TALLAHASSEE, Fla. (WTXL) - Ninety-six people have been executed in the Sunshine State since Florida started the death penalty in 1979. The latest happened Thursday night.
Eric Branch was executed by the state of Florida 25 years after the rape and murder of Susan Morris. She was a college student and her body was found naked and left in the woods.
Friday afternoon, a group of residents remembered the lives of both people.
They call themselves the “Tallahassee Citizens Against The Death Penalty.” Around 20 people gathered inside the capitol to reflect on the state’s most recent execution.
Florida changed the rules for a death penalty sentence in 2016. A unanimous jury is now required. Branch’s jury wasn’t, but the new rules exclude those who were sentenced before 2002.
The group says it doesn’t condone what happened to Susan Morris, but it can’t support the capital punishment system here.
"Leaving aside the question of whether it is ever right to deliberately take the life of another person when we don't have to do that," said Walter Moore, a member of the Tallahassee Citizens Against the Death Penalty. "We can keep society safe by locking a person away if that is what is called for."

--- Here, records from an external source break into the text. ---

DFT results

When CuBiK2Cl6 in R3 is calculated with hybrid DFT (HSE06), the calculated band gap is 3.66 eV.
We ran DFT (r2SCAN) on Cu2LaNaAs2 in Pnnm and found that its net moment is 0.00 μB per atom.
We ran r²SCAN+rVV10 on TlKCl4 in I41/a and found that its density is 3.62 g/cm³, its energy above competing phases is -4 meV/atom and its cohesive energy is 2.84 eV/atom.
We ran DFT (r2SCAN) on NiZr6Te2 in P-62m and found that its phonon-limited resistivity at 300 K along the best direction in r2SCAN is 16.48 μΩ cm.
When Fe2LuB2 in I4/mmm is calculated with DFT (r2SCAN), the volume is 11.0 Å³ per atom.
We ran r²SCAN, of the electrons alone on DyLiSiO4 in Pnma and found that its refractive index is 1.737 and its birefringence is 0.042.
When LaBa4SbTe4 in I4/mmm is calculated with hybrid DFT (HSE06), the calculated least direct gap is 0.71 eV.
We ran DFT (r2SCAN) on Ga2Mg2O5 in C2/m and found that its density is 4.92 g/cm³, its energy above competing phases is 46 meV/atom and its cohesive energy is 5.06 eV/atom.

Calculated properties

Within r2SCAN, Na2CuP4O12 (space group C2/c) is found to have a formation energy per atom of -2.2 eV/atom.

Ca(O2)2 (calcium superoxide) (space group I4/mmm) was studied in r2SCAN, where its cell volume per atom equals 13 Å3/atom.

Li2(SH)(SeH) (space group Pmc2_1); r2SCAN; shortest H–S distance: 1.34 Å; shortest H–Se distance: 1.46 Å; shortest Li–S distance: 2.50 Å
DFT results

Measurements on HfS2 (P-3m1) find a band gap of 1.96 eV (indirect). At the QSGW level, 1T-hafnium disulfide shows a calculated band gap of 2.25 eV.
At the HSE12 level, Al4 Au1 Ca2 Pt5 [Cmmm] shows a calculated band gap of 0.00 eV.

Calculated properties

We ran GGA-PBEsol on ScHf2B6 (P6/mmm) (remark: without LO-TO splitting) and found that its highest Γ-point phonon frequency is 834 cm-1.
Computed values

FrNa₂NbO₄ (I4̄2m) / DFT-r2SCAN / occupation n_4d per Nb atom 2.8 / Nb 4d-band center vs. VBM (occupied states) -2.39 eV / occupation n_2p per O atom 5.0 / O 2p-band center vs. VBM (occupied states) -1.29 eV
ScAg₂Ga₂ (R3̄m) / DFT-r2SCAN / occupation n_3d per Sc atom 2.0 / normalized first moment of the occupied Sc 3d projected density of states about EF -1.90 eV / occupation n_4d per Ag atom 9.7 / normalized first moment of the occupied Ag 4d projected density of states about EF -5.27 eV / occupation n_4s per Ga atom 1.3 / normalized first moment of the occupied Ga 4s projected density of states about EF -6.38 eV
BaSrHfZrO6 (P21) / DFT-r2SCAN / cell volume per atom 14.3 Å³/atom
LiNbO3-type FeScO3 (R3c) / r2SCAN+U / electric field gradient Vzz at O 4.39 ×10²¹ V/m² / EFG asymmetry parameter η at the O site 0.27 / size of the O NMR quadrupolar coupling CQ 2.72 MHz / O NQR frequency ν_NQR (highest line) 0.804 MHz
CdGe2O5 (P-1) / r2SCAN+SOC / r²SCAN energy gap with spin-orbit interaction 2.45 eV
Ba₂Ag₃Zn₄In (P4̄m2) / DFT-r2SCAN / nearest-neighbour Ag–Zn distance 2.68 angstrom / nearest-neighbour Zn–In distance 2.75 angstrom / nearest-neighbour Ba–Zn distance 3.55 angstrom
Nb3AuGa (P213) / DFT-r2SCAN / imaginary part of the interband dielectric function at 3 eV 19 / imaginary part of the interband dielectric function at 5 eV 9.2
K3MnCl6 (P21/c) / r2SCAN+U+rVV10 / local magnetic moment on Mn 3.78 Bohr magnetons
Na₂S₂O₆ (sodium dithionate) (P3̄1m) / DFT-r2SCAN / electron effective mass mn* (density of states) 0.77 m_e / 300 K effective density of conduction-band states NC 1.7e+19 cm⁻³ / energy difference between the first and second conduction bands 1.79 eV / mh* 1.7 m_e / mh* (DOS) 14 m_e / NV (300 K) 1.4e+21 cm⁻³
ScRuRhGa (Pmmm) / DFT-r2SCAN / size of the Ru NMR quadrupolar coupling CQ 36.3 MHz / Ru NQR frequency ν_NQR (highest line) 10.0 MHz / electric field gradient Vzz at Rh -8.00 ×10²¹ V/m² / EFG asymmetry parameter η at the Rh site 0.15 / electric field gradient Vzz at Ga -4.20 ×10²¹ V/m² / EFG asymmetry parameter η at the Ga site 0.67
CuAl₃ (Pnma) / DFT-r2SCAN / mean net atomic charge of Cu from Bader analysis -3.07 e / mean net atomic charge of Al from Bader analysis 1.02 e
Sc₂MgSnC (P4/mmm) / DFT-r2SCAN (remark: metallic, and in good metals electrons carry most of the heat) / B/G 1.17 / longitudinal wave speed cL 6.83 km s⁻¹ / transverse elastic wave velocity vt 4.31 km s⁻¹ / Debye sound velocity vD 4.75 km s⁻¹ / Debye temperature 538 K / κ_min 1.2 W m⁻¹ K⁻¹
Cu₂FeGeSe₄ (I4̄2m) / GW (G₀W₀@r2SCAN) / calculated lowest direct bandgap 0.78 eV / QP renormalization factor Z_VBM 0.60 / Z_CBM 0.70
SrSnGeBr₆ (P4₂nm) / r2SCAN+rVV10 / nearest-neighbour Ge–Br distance 2.77 angstrom / nearest-neighbour Sn–Br distance 2.96 angstrom / nearest-neighbour Sr–Br distance 3.00 angstrom
Sc₃WRu₄ (R3̄m) / DFT-r2SCAN / DOS at the Fermi level 0.28 per eV per atom
Ag₂CuZnF₆ (P2₁/c) / DFT-r2SCAN / effective mass of electrons along the crystallographic b axis 19 m_e / electron effective mass along a 19 m_e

Crystal & Method & Remark & Result \\
\hline
glassy Se-Sb (21 at.% Sb, balance Se) & r2SCAN+rVV10 & a learned potential made the glass & formation energy E$_f$ -0.0344 eV per atom \\
amorphous Si66Y34 oxynitride with 39% N & r2SCAN & a learned potential made the glass & energy of formation -2.45 eV per atom \\
glassy S-Sb-Te (23 at.% Sb and 16.2 at.% Te, balance S) & r2SCAN+D3 & a learned potential made the glass & energy of formation -0.0592 eV per atom \\
glassy Si$_{33.2}$Ti$_{2.7}$Mg$_{2.3}$O$_{37.7}$N$_{24.1}$ & r2SCAN & a learned potential made the glass & energy of formation -2.086 eV per atom \\
amorphous La59Si41 oxide & r2SCAN & a learned potential made the glass & energy of formation -3.432 eV per atom \\
glassy Si-La-O (cation ratio Si:La = 84:16) & r2SCAN & a learned potential made the glass & energy of formation -3.023 eV per atom \\
amorphous Sb21Si11S38.8Te29.2 & r2SCAN+D3 & a learned potential made the glass & energy of formation -0.254 eV per atom \\
glassy Si$_{35.8}$O$_{49.4}$N$_{14.8}$ & r2SCAN & a learned potential made the glass & energy of formation -2.381 eV per atom \\
glassy Se-As-Te (24 at.% As and 19.8 at.% Te, balance Se) & r2SCAN+D3 & a learned potential made the glass & energy of formation 0.0218 eV per atom \\
glassy Al-Si-La-O (cation ratio Al:Si:La = 50:39:11) & r2SCAN & a learned potential made the glass & energy of formation -3.105 eV per atom \\
amorphous Si53Al29Y18 oxynitride with 6% N & r2SCAN & a learned potential made the glass & energy of formation -2.987 eV per atom \\
amorphous Si82Al18 oxynitride with 38% N & r2SCAN & a learned potential made the glass & energy of formation -2.139 eV per atom \\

Simulation summary

According to r2SCAN+rVV10, a parallel bilayer of MoSe2 with its upper layer shifted 5/12 of the cell's long diagonal from AbA AbA stacking (under a vertical pressure of 0.5 GPa, sites lettered from the bottom, anions in capitals, AbA BcB is at 1/3) (remark: not checked against measurements) has a GSFE (enthalpy) w.r.t. AbA BcB stacking of 10.26 meV per unit cell, a vertical distance between the nearest atomic planes of adjacent layers of 3.248 Å and an electrostatic potential step Δφ across the slab (vacuum above minus below) of -35.8 mV.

{"formula": "Ho2SiO5", "sg": "P21/c", "xc": "DFT-HSE06", "remark": "4f levels left out", "theoretical least direct gap [eV]": 6.70}
{"formula": "NiKAsCl6", "sg": "P312", "xc": "DFT-HSE06", "theoretical least direct gap [eV]": 3.81}
{"formula": "ScCaS2F", "sg": "P4/nmm", "xc": "DFT-HSE06", "theoretical least direct gap [eV]": 1.09, "theoretical band gap with spin-orbit coupling [eV]": 1.02}
{"formula": "Cu2Ba2O5", "sg": "Pna21", "xc": "DFT-HSE06", "theoretical least direct gap [eV]": 2.70, "theoretical band gap with spin-orbit coupling [eV]": 2.54}
{"formula": "HfCr2CaO6", "sg": "R3", "xc": "r2SCAN+U", "theoretical least direct gap [eV]": 3.15, "theoretical band gap with spin-orbit coupling [eV]": 3.08}
{"formula": "NASICON-type MgTi4P6O24", "xc": "DFT-HSE06", "theoretical least direct gap [eV]": 4.35, "theoretical band gap with spin-orbit coupling [eV]": 4.35}
{"formula": "C8H12O6P2", "sg": "P21/c", "xc": "DFT-HSE06", "theoretical least direct gap [eV]": 5.54, "theoretical band gap with spin-orbit coupling [eV]": 5.51}
{"formula": "TiSc3Li3S8", "sg": "R-3m", "xc": "DFT-HSE06", "theoretical least direct gap [eV]": 1.87, "theoretical band gap with spin-orbit coupling [eV]": 1.83}
{"formula": "Al(C4O4)(OH)·3H2O", "sg": "P-1", "xc": "DFT-HSE06", "theoretical least direct gap [eV]": 4.47, "theoretical band gap with spin-orbit coupling [eV]": 4.45}
{"formula": "C15H14N2O4", "sg": "C2/c", "xc": "DFT-HSE06", "theoretical least direct gap [eV]": 4.67, "theoretical band gap with spin-orbit coupling [eV]": 4.67}
{"formula": "C6H6Cl2CuN4", "sg": "P-1", "xc": "DFT-HSE06", "theoretical least direct gap [eV]": 3.34}
{"formula": "CoAlCl6", "sg": "C2", "xc": "r2SCAN+U+rVV10", "theoretical least direct gap [eV]": 2.43}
Computed values

## Rh2Te6O15 in R-3
HSE06+D3 results
computed energy gap: 1.89 eV

## In4 O5 W1 in P-1, triclinic
r2SCAN results
computed energy gap: 0.26 eV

ZrCuGa2 (P4/mmm), (001) surface, ending in half a plane of Ga over ZrCu | DFT-r2SCAN | outer atoms move out from slab middle (Ga) -0.14 Å
Ca₃Ga₂O₆ (calcium gallium oxide) (I4/mmm), calcium vacancy (V_Ca) diffusion, ion charge: 2, path: the easiest | HSE06 on a learned potential's paths | migration barrier 0.46 eV
BaLu₂O₄ (barium lutetium oxide) (Fd3̄m), (311) surface plane, terminated by a half layer of Lu, with 2 O beneath, from the bulk band edges | DFT-r2SCAN | ionization potential 4.23 eV
La2GaN3 (C2/c), (010) surface, ending in half a plane of Ga4N2 over La2N3 | DFT-r2SCAN | tensile surface stress averaged over directions 1.3 N/m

{"compound": "Cu2MgO4", "space_group": "Fd-3m", "method": "r²SCAN", "bulk modulus [GPa]": 172}
{"compound": "Mo3MnIr12", "space_group": "P-6m2", "method": "r²SCAN", "bulk modulus [GPa]": 340}
{"compound": "Zr2B2N", "space_group": "R-3m", "method": "r²SCAN", "bulk modulus [GPa]": 250}
{"compound": "Nb2FeC", "space_group": "P6_3/mmc", "method": "PBEsol", "bulk modulus [GPa]": 206}
{"compound": "CdFeInTiO6", "space_group": "Pmn2_1", "method": "r²SCAN+U", "bulk modulus [GPa]": 174}
{"compound": "Sr2Cu(PO4)2", "space_group": "C2/m", "method": "r²SCAN+U", "bulk modulus [GPa]": 74}
{"compound": "Ti2ReIr", "space_group": "Cmcm", "method": "r²SCAN", "bulk modulus [GPa]": 250}
{"compound": "PrZn3", "space_group": "Pnma", "method": "r²SCAN", "bulk modulus [GPa]": 66}
{"compound": "Ba3Mn2O8 (barium manganate(V))", "space_group": "R-3m", "method": "r²SCAN+U", "bulk modulus [GPa]": 79}
{"compound": "Mn2C", "space_group": "Pbcn", "method": "r²SCAN", "bulk modulus [GPa]": 157}
{"compound": "Ca3MnAsF5", "space_group": "R-3m", "method": "r²SCAN+U", "bulk modulus [GPa]": 71}
{"compound": "GaSnSb", "space_group": "P6_3mc", "method": "r²SCAN+rVV10", "bulk modulus [GPa]": 50}
{"compound": "HoIr3B", "space_group": "Pm-3m", "method": "r²SCAN", "bulk modulus [GPa]": 242}
{"compound": "NbVMn6", "space_group": "P4/mmm", "method": "r²SCAN", "bulk modulus [GPa]": 92}
{"compound": "Ba4Ru3O12", "space_group": "R-3m", "method": "r²SCAN", "bulk modulus [GPa]": 113}
{"compound": "Fe2MoO6", "space_group": "Cc", "method": "r²SCAN+U", "bulk modulus [GPa]": 167}
{"compound": "Ca2ZrS4", "space_group": "Cmmm", "method": "r²SCAN+rVV10", "bulk modulus [GPa]": 49}
{"compound": "TaFeSi", "space_group": "Pnma", "system": "no spin", "method": "r²SCAN", "bulk modulus [GPa]": 251}
{"compound": "CuAu-ordered In0.5Al0.5As", "method": "r²SCAN+rVV10", "bulk modulus [GPa]": 69}
{"compound": "RaMn2N2", "space_group": "I4/mmm", "method": "r²SCAN", "bulk modulus [GPa]": 90}
{"compound": "ThVN3", "space_group": "R3c", "method": "r²SCAN", "bulk modulus [GPa]": 167}
{"compound": "Fe5Al8", "space_group": "I-43m", "method": "r²SCAN", "bulk modulus [GPa]": 133}
{"compound": "MnHf3N3", "space_group": "P4/nmm", "method": "r²SCAN", "bulk modulus [GPa]": 233}
{"compound": "CaHgGe", "space_group": "Pnma", "method": "r²SCAN+rVV10", "bulk modulus [GPa]": 59}
{"compound": "CuNi3O6", "space_group": "Cmmm", "method": "r²SCAN", "bulk modulus [GPa]": 222}
{"compound": "LiFe2Pd3Al6", "space_group": "P-3m1", "method": "r²SCAN", "bulk modulus [GPa]": 131}
{"compound": "CaPm2TlN", "space_group": "P4/mmm", "method": "r²SCAN+rVV10", "bulk modulus [GPa]": 78}
{"compound": "Rb2GeF6 (rubidium hexafluorogermanate)", "space_group": "P4/mmm", "method": "r²SCAN", "bulk modulus [GPa]": 28}
{"compound": "CaMnGeO4", "space_group": "Pnma", "method": "r²SCAN+U+rVV10", "bulk modulus [GPa]": 108}
{"compound": "LiCuAl2Te4", "space_group": "I-4", "method": "r²SCAN+rVV10", "bulk modulus [GPa]": 44}
{"compound": "GaF3 (gallium fluoride)", "space_group": "R-3c", "measured": "bulk modulus = 28 GPa (powder, angle-dispersive X-ray diffraction up to 10 GPa)", "method": "r²SCAN", "bulk modulus [GPa]": 43}
{"compound": "LiTcO4", "space_group": "F-43m", "method": "r²SCAN", "bulk modulus [GPa]": 22}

Computed values

ZnTe in P63mc was studied in DFT (PBEsol) (remark: doubtful), where its direction-averaged optical dielectric constant equals 9.007 and its isotropically averaged refractive index n(λ → ∞) equals 3.001. In the lab, ZnTe (F-43m) shows an electronic permittivity of 7.28 (300 K). In the lab, ZnTe (zincblende, F-43m) shows a refractive index of 2.7 (300 K).

TaTi3N in Pm-3m, No. 221 was studied in DFT-LDA, where its lowest zone-center optical phonon frequency (negative if imaginary) equals 186.2 cm-1.

SnCuAu2Sr in I-4m2, No. 119 was studied in hybrid DFT (HSE06), where its DOS near E_F (about ±0.2 eV) equals 0.329 states/eV per atom.

Within DFT-LDA, Ag2CdSnS2Se2 in Fmm2 is found to have a computed energy band gap of 0.0 eV.

CeHCl2 in P63/mmc, No. 194 was studied in DFT-LDA, where its DOS near E_F (about ±0.2 eV) equals 2.007 states/eV per atom, its spin polarisation near the Fermi level equals 99.93 % and its largest on-site spin moment equals 0.952 μB.

Within rVV10, VSn3S5Se3 in Pm is found to have a magnetization M of 0.0 μ_B/atom.

Al2ZnMgSr in Imm2, No. 44 was studied in DFT (r2SCAN), where its formation energy equals -0.2 eV per atom.

Al3InPSb3 in R3m, No. 160 was studied in MS0, where its mean atomic volume equals 29 Å³/atom.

Computed values

| Crystal | Symmetry | Case | Theory | Result |
|---|---|---|---|---|
| Pt5Sn | #65 | - | r2SCAN | lattice constant a 4.025 Å; lattice constant b 11.88 Å; lattice constant c 4.001 Å |
| CoNi5 | #10 | (001) facet, 18.0 Å thick layer | PBEsol | theoretical band gap 0.00 eV |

RuAl2 (space group I4/mmm), [001] axis strained uniaxially by +0.75% by GGA-PBEsol => volume 14 Å³ per atom
alpha-oxygen (space group C2/m) by BLYP+D3 => volume 16 Å³ per atom
AuSi (space group Immm) by AM05 => volume 17 Å³ per atom
ordered Hf1.5Zr0.5S (space group P-3m1) by optPBE-vdW => volume 20 Å³ per atom
SnSi4Ge (space group Cm) by GGA-PBEsol => volume 23 Å³ per atom
ordered Al0.5Sc0.5N (space group C2/m) by GGA-PBEsol => volume 10 Å³ per atom
CaCdAsH (space group P63mc), [11-20] axis strained uniaxially by +1% by optB88-vdW => volume 21 Å³ per atom
ordered Hg0.5Zn0.5Se (space group Cm) by GGA-PBEsol => volume 25 Å³ per atom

compound; symmetry; system; method; result; lab value
PaF5; Cmcm; -; r2SCAN+rVV10; "ρ 6.55 g/cm³; ΔE vs. competing phases 95 meV/atom; cohesion energy 5.83 eV atom⁻¹"; PaF5 (tetragonal, I-42d): density 6.28 g/cm³
KThPt4; No. 191; -; r²SCAN; {100} Wulff area fraction 0.0 %; -
Ca2Sc3Ge4; No. 62; -; r²SCAN; B_0 72 GPa; -
ScTi8O6; No. 10; (1 0 2) facet; r²SCAN; specific surface energy 1.53 J m-2; -
Rb3GdHf2O4N2; C2/m; -; r²SCAN; "elastic shear modulus 59 GPa; Young's modulus 147 GPa"; -
K2CdZnP2; No. 59; (1 2 0) facet; r²SCAN; specific surface energy 0.47 J m-2; -
MnFe2Ni; P4/mmm; (111) surface; r²SCAN; work function φ 4.62 eV; -
CsRbS; No. 62; -; rev-vdW-DF2; formation enthalpy -1.13 eV atom⁻¹; -
Ta3Co2Au2; No. 139; (0 0 1) facet; r²SCAN; specific surface energy 1.11 J m-2; -
LiAl2PN4; No. 31; -; r2SCAN+rVV10; "ρ 3.12 g/cm³; cohesion energy 5.35 eV atom⁻¹"; -
CaNi2O4; No. 57; -; HSE; "theoretical min. direct gap 2.26 eV; ρ 5.23 g/cm³; ΔE vs. competing phases 68 meV/atom"; -
Zr8GeSi7; No. 8; -; r²SCAN; average energy of a set of vacancies 2.31 eV; -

Computed values

| Compound | Space group | Case | Functional | Remark | Result | lab value |
|---|---|---|---|---|---|---|
| HfTi2AlB | P4/mmm | - | PET-OMat-S (machine-learned potential) | - | lowest optical phonon frequency at Γ (imaginary shown as negative) 158.2 1/cm | - |
| Mg<sub>4</sub>STe<sub>3</sub> | Cm, no. 8 | -2% biaxial strain in the (001) plane | PBEsol | - | lowest optical phonon frequency at Γ (imaginary shown as negative) 35.09 1/cm; ⟨ε<sub>∞</sub>⟩ 5.420; isotropically averaged refractive index n(λ → ∞) 2.328 | - |
| CaZn<sub>2</sub>PBr<sub>3</sub> | Pm, no. 6 | - | PET-OMAD-S+D3(BJ) (machine-learned potential) | - | lowest optical phonon frequency at Γ (imaginary shown as negative) 47.90 1/cm | - |
| NaLuO<sub>2</sub> | P6<sub>3</sub>/mmc, no. 194 | at 6 GPa | N12 | - | lowest optical phonon frequency at Γ (imaginary shown as negative) 29.20 1/cm; ⟨ε<sub>∞</sub>⟩ 3.476; isotropically averaged refractive index n(λ → ∞) 1.865; linear birefringence (e-ray index minus o-ray index) -0.233 | - |
| Tl<sub>2</sub>MoO<sub>2</sub>S<sub>2</sub> | C2/c, no. 15 | - | HSE06 | - | lowest optical phonon frequency at Γ (imaginary shown as negative) 21.04 1/cm | - |
| HgGaAlSeTe<sub>3</sub> | P1, no. 1 | - | HSE06 | - | lowest optical phonon frequency at Γ (imaginary shown as negative) 40.58 1/cm | - |
| rhombohedral WS<sub>2</sub> | - | +1.5% shear strain between [1-100] and [11-20] | r2SCAN+D3(BJ) | - | lowest optical phonon frequency at Γ (imaginary shown as negative) 298.4 1/cm; κ<sub>l</sub>,avg (300 K) 134.5 W/mK; basal-plane (⊥ c) lattice thermal conductivity at T = 300 K 200.0 W/mK; mean κ<sub>lat</sub> of the monoisotopic crystal at T = 300 K 184.0 W/mK | unstrained WS2 (P63/mmc): thermal conductivity = 53 W/(m K) (bilayer), thermal conductivity = 124 W/(m K) (in the basal plane, 295 K) |
| Sn2S3Se | Ima2 | -2% biaxial strain in the (001) plane | r2SCAN | - | lowest optical phonon frequency at Γ (imaginary shown as negative) 58.99 1/cm; κ<sub>l</sub>,avg (300 K) 5.803 W/mK; mean κ<sub>lat</sub> of the monoisotopic crystal at T = 300 K 5.894 W/mK | - |
| CrFePt2 | I-4m2 | - | r2SCAN | - | lowest optical phonon frequency at Γ (imaginary shown as negative) 127.5 1/cm | - |
| AgLa<sub>3</sub>Y<sub>2</sub> | P4/mmm, no. 123 | - | PBEsol | - | lowest optical phonon frequency at Γ (imaginary shown as negative) 45.37 1/cm | - |
| orthorhombic SiS<sub>2</sub> | Ibam, no. 72 | +3% uniaxial strain along [100] | LDA | doubtful: it relaxed to a cell whose proportions differ from the given one's by over 8% | lowest optical phonon frequency at Γ (imaginary shown as negative) 75.26 1/cm | - |
| CrNi<sub>5</sub> | Cmmm, no. 65 | - | HSE06 | doubtful | lowest optical phonon frequency at Γ (imaginary shown as negative) -287.1 1/cm | - |
| Al<sub>3</sub>BN<sub>4</sub> | P-43m, no. 215 | at 3 GPa | PBEsol | - | lowest optical phonon frequency at Γ (imaginary shown as negative) 331.7 1/cm; ⟨ε<sub>∞</sub>⟩ 4.871; isotropically averaged refractive index n(λ → ∞) 2.207; linear birefringence (e-ray index minus o-ray index) 0.000 | - |
| ScAgO<sub>2</sub> | P6<sub>3</sub>/mmc, no. 194 | at 16 GPa | PBEsol | doubtful: two programs disagree under PBEsol | lowest optical phonon frequency at Γ (imaginary shown as negative) -38.29 1/cm | - |
| Ba<sub>2</sub>ZrPbO<sub>6</sub> | Fm-3m, no. 225 | -0.5% uniaxial strain along [111] | r2SCAN | - | lowest optical phonon frequency at Γ (imaginary shown as negative) -81.14 1/cm; ⟨ε<sub>∞</sub>⟩ 4.724; isotropically averaged refractive index n(λ → ∞) 2.174; linear birefringence (e-ray index minus o-ray index) -0.005 | - |
| MoP<sub>2</sub> | C2/m, no. 12 | - | HISS | - | lowest optical phonon frequency at Γ (imaginary shown as negative) 198.3 1/cm | - |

The group hopes Florida abolishes the death penalty as other states have done in recent years. Members say there have been more executions during Rick Scott’s time in office than any other governor in Florida’s history.
They say there have been too many cases of wrongful convictions and that they favor life in prison over execution. The group said it’s actually more expensive to keep the death penalty than to abolish it.
“Tallahassee Citizens Against The Death Penalty” was created in the late seventies.
The group held a vigil outside the governor’s mansion last night, at the same time Eric Branch was being executed.